Florian Schneider - 1947-2020


Maarten Schiethart reflects on the groundbreaking career of the late Kraftwerk co-founder Florian Schneider

Born into a well-to-do family - his architect Father designed Cologne Airport - Florian Schneider-Esleben grew up with electronic devices which in those days counted as advanced machines. Twisting knobs and tapping keys on synthesizers as a curious and adventurous child, Florian Schneider benefited in every way possible from an undeniably privileged childhood. At music school in Dusseldorf he befriended Ralf Hütter. WIth Schneider translating as tailor and hüter as custodian, the pair might have felt the need for a challenge, triggered by the mere implications of their surnames alone. Schneider and Hütter would indeed change the world.
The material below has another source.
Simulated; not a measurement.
{"formula": "Sc3HfCo4", "space_group": "Pmmm", "property": "surface energy and work function", "of": {"face": "(0 1 1)", "terminations": ["ScCo, with HfCo at 0.98 Å beneath it as cut", "ScCo, with ScCo at 1.01 Å and HfCo at 1.99 Å beneath it as cut"]}, "method": {"name": "r²SCAN on a slab", "program": "dft", "known_error": "In our r²SCAN tests on four faces of Fe and Ni, work functions were 0.25 to 1.0 eV too low, and Fe's mean surface energy matched measurement; other magnets' are untested."}, "notes": ["The slab was started in the crystal's magnetic order, and no other was tried at the face.", "The surface stress is rough: in our test on one face of a metal, it went from 0.8 to 1.9 N/m with the mesh and the thickness.", "The moments are sizes, for each element's outermost atoms, however deep those lie. Each is within a sphere whose radius is about 0.4 of its atom's shortest bond, so a change in that bond at the face changes the value by that alone.", "The cut breaks 32.0 Sc–Co (2.72 to 2.77 Å), 12.8 Co–Co (3.11 to 3.19 Å), 6.4 Hf–Co (2.72 Å), 6.4 Sc–Hf (3.16 Å) and 6.4 Sc–Sc (3.13 Å) bonds per nm², for the two new faces together.", "The slab's two sides differ, so its energy and stress are their means, and any pair of numbers is in the order of the terminations.", "The slab is bare and stoichiometric. A learned potential (PET-OMat) chose its cut and starting positions, from which r²SCAN relaxed it, with its middle held. A reconstruction may have been missed, and no other thickness was tried.", "The values leave out spin–orbit coupling.", "The remaining notes are on the crystal's structure and ground state.", "r²SCAN can give a metal moments that are too large, or that the real one lacks, and can choose the wrong order."], "structure": {"cell": {"a": 3.14, "b": 4.447, "c": 8.902}, "sites": [["Sc", "1a", 0, 0, 0], ["Sc", "2r", 0, 0.5, 0.2474], ["Hf", "1c", 0, 0, 0.5], ["Co", "1f", 0.5, 0.5, 0], ["Co", "1h", 0.5, 0.5, 0.5], ["Co", "2s", 0.5, 0, 0.2563]], "relaxed_in": "r²SCAN", "starting_structure": "a calculated one from the Alexandria database", "slab": {"atoms": 24, "thickness_A": 11.9, "surface_cell": {"a": 3.14, "b": 9.95, "gamma": 90.0}}}, "values": {"mean_surface_energy_J_per_m2": 2.22, "work_function_eV": [3.58, 3.44], "mean_tensile_surface_stress_averaged_over_directions_N_per_m": 1.1, "outer_atoms_move_out_from_slab_middle_A": [{"Sc": -0.06, "Co": -0.15}, {"Sc": -0.08, "Co": -0.17}], "moment_within_spheres_of_topmost_atoms_μB": [{"Sc": 0.39, "Co": 1.41}, {"Sc": 0.42, "Co": 1.46}], "their_moment_within_spheres_in_the_crystal_μB": [{"Sc": 0.33, "Co": 1.15}, {"Sc": 0.36, "Co": 1.15}]}, "ground_state": {"method": "r²SCAN", "program": "dft", "energy_above_hull_meV_per_atom": 0, "magnetic_order": "ferromagnetic"}, "notes_on_the_results": {"notes": ["Another cut of this face gives 2.25 J/m², as the mean of its two sides.", "Another cut of this face gives 2.26 J/m²."]}, "run_times": {"this_property": ["The learned potential PET-OMat, first guess at the structure, which DFT may not use (8 atoms): 9 s on 4 vCPUs (AMD EPYC).", "The learned potential PET-OMat, screening and relaxations of candidate slabs, 3 runs (at most 96 atoms): from 24 s (1 face) to 2.4 min (12 faces) on 16 vCPUs, summing to 3.3 min.", "r²SCAN relaxation in a fixed cell, 5 runs (spin-polarised, cell with vacuum): from 43 s (16 atoms, 108 k-points, 5 steps) to 12 min (24 atoms, 48 k-points, 7 steps) on 16 vCPUs, summing to 24 min.", "r²SCAN single point, 9 runs (spin-polarised): from 32 s (8 atoms, 1,836 k-points) to 7.1 min (48 atoms, 54 k-points, cell with vacuum) on 16 vCPUs, summing to 25 min.", "Together these used 14 vCPU-hours.", "These runs were for 5 cuts of its faces together."]}}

Try to imagine current popular culture without repetitive electronic music. The music of Kraftwerk initiated an entire new genre. And did so with visual style. With neatly combed hair, and fancy dressed in futuristic uniforms, Kraftwerk portrayed robots on stage propagating mobility on albums like 'Autobahn', 'Trans Europe Express' and 'Tour de France'. The sarcasm of 'Radio Activity' - "It is in the air for you and me" - went over many. Abroad Kraftwerk were and are still very much admired for their musical innovation. The sarcasm and irony is perhaps a peculiar perspective, should you not know that back then an autobahn, for example, could be the guarded corridor through East Germany to West Berlin. I wasn't there for protests against nuclear plants, but must have drawn inspiration from Kraftwerk's 'Radioaktivität'. Kraftwerk never took a political stance and rather neutralized discussion by baffling everyone with new music. Kraftwerk were often dismissed by puritans, unawares of the synthesizer being a wholly new vital instrument in music, for not playing genuine music on acoustic instruments. Born after World War 2, Kraftwerk were also still held and seen as Germans. Living thirteen miles from the border in 1975, I could only get 'Radio Activity' but not 'Radio-Aktivität' from the local record store. But even their abundant avalanche of new ideas and approaches to music and composition couldn't stop Kraftwerk. How Fritz Lang influenced cinema, what Bauhaus meant to architecture, might look a little pale compared to Kraftwerk's drastic influence on music and popular culture. Florian Schneider shaped the sound of the latter half of the 20th century.